About this exercise: According to the blog entry "Fades Into the Dark", on which website did the writer come across Disha Pillai?

Fades Into the Dark

There was this girl I came across on Nicksplat.com. Disha Pillai. We got to know each other slowly. I wrote some philosophy to her. What I wrote then, now resides in my blog as The Forgotten Question.
Philosophy is not the subject of this entry. She is. We used to exchange e-mails. Never chatted, never had an audio conversation, never called up. We just exchanged e-mails. Words were all we had to know each other. At times I felt strange about her. No, not love, but just a sort of far-away feeling, you know. That there’s this girl sitting in her own room in some other part of India, a girl I would never meet in this life, never meet in eternity. That’s okay, there are so many people I won’t meet in this life. But that I communicated with her, that I understood her and she understood me, that we both knew the other was alive and breathing, but still we could never meet, left a gaping void somewhere inside me. Like a thread through my window that stretches to a place far away, to a place I don’t know, and I pull it, and I can feel someone pull the other end, and we both know there’s someone out there holding the other end, never to be seen, never to be known beyond that pull of the thread.

Recorded data:
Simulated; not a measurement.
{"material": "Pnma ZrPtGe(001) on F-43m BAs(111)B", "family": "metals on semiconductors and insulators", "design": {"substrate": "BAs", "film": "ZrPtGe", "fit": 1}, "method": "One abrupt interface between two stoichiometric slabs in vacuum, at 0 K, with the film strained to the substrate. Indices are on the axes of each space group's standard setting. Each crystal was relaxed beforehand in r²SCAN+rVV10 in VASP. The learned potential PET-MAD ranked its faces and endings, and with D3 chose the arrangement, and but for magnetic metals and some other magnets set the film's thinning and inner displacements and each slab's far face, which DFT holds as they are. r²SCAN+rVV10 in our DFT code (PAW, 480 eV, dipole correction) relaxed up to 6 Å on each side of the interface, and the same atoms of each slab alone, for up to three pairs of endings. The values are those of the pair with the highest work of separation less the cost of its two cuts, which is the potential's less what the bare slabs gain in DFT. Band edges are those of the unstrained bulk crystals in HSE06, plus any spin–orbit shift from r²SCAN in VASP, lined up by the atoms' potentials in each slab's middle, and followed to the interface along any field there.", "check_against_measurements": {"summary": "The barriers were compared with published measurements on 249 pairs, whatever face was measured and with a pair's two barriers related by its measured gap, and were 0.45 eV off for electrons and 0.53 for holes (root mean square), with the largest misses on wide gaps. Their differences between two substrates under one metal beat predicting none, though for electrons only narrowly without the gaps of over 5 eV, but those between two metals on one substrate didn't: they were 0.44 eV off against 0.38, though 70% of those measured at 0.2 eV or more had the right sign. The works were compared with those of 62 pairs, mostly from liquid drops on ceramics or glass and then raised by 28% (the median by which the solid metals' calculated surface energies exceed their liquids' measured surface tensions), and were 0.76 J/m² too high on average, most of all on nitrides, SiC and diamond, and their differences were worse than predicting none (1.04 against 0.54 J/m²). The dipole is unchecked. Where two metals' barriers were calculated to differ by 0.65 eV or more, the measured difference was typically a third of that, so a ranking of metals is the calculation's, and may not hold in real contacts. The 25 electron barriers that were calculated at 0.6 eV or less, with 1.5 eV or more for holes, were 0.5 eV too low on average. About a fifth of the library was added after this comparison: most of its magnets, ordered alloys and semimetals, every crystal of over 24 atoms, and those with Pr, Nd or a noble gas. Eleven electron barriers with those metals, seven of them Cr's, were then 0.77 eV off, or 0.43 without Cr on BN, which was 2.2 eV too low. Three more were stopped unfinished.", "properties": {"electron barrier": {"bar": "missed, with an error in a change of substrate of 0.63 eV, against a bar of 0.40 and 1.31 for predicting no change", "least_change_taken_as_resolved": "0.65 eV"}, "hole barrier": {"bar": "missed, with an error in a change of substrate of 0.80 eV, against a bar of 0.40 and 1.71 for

Your response: Nicksplat.com